• **THE PROBLEM**: The answer must consist of every line from the entries that holds the word "smallest".

• **DATA EXTRACT**:
======

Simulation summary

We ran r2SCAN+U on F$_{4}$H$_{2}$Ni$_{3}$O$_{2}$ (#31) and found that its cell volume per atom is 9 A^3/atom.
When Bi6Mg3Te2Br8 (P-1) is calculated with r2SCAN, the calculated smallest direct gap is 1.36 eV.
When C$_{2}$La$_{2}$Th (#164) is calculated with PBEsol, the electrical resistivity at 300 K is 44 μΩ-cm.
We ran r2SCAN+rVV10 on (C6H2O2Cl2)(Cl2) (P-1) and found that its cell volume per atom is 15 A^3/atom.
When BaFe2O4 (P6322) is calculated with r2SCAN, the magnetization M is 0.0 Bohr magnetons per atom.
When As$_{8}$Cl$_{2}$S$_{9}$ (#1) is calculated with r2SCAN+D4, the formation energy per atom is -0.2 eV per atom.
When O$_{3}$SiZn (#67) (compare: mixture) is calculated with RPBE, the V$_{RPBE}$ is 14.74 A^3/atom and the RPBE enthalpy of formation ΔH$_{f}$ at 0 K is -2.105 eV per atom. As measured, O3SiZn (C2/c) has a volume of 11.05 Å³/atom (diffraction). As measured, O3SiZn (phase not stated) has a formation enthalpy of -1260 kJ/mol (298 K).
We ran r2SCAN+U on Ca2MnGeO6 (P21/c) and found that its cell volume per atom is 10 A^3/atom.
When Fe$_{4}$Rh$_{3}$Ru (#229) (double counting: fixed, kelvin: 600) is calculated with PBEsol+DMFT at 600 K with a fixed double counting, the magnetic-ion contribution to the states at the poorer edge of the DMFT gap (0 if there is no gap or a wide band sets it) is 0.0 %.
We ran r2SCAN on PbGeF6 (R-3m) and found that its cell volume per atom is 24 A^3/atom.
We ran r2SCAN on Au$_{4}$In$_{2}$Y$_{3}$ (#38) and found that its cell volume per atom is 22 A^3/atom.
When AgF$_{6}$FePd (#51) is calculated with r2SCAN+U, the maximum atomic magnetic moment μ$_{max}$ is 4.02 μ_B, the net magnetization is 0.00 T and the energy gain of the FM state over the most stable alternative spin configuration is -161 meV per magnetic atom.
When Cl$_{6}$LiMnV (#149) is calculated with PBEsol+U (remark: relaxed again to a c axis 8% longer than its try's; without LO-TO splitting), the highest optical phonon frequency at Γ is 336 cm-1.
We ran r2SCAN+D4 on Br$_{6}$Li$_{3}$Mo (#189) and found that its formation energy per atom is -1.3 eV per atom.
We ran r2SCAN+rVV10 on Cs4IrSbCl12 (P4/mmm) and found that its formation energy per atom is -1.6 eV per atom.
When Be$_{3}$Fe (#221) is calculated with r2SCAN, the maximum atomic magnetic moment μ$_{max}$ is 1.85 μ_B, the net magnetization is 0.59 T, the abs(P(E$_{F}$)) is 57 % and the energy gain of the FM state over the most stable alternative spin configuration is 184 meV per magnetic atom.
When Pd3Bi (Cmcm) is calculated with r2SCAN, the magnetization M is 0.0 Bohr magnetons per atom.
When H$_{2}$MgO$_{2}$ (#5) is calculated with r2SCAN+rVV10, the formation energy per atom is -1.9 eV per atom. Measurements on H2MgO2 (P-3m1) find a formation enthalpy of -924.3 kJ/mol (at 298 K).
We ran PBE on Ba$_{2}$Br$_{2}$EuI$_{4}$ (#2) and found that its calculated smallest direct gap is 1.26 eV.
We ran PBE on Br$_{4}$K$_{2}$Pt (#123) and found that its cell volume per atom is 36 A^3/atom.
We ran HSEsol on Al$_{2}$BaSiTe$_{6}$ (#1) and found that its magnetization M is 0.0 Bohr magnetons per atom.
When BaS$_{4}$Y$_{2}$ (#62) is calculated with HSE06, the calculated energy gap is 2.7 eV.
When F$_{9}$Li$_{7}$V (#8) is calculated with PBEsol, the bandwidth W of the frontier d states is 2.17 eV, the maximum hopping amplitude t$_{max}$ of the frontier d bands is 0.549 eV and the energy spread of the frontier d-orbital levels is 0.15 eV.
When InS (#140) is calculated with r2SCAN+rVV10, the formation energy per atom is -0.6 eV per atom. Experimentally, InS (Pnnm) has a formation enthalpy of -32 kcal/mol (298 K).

======

• **TASK SOLUTION**:
When Bi6Mg3Te2Br8 (P-1) is calculated with r2SCAN, the calculated smallest direct gap is 1.36 eV.
We ran PBE on Ba$_{2}$Br$_{2}$EuI$_{4}$ (#2) and found that its calculated smallest direct gap is 1.26 eV.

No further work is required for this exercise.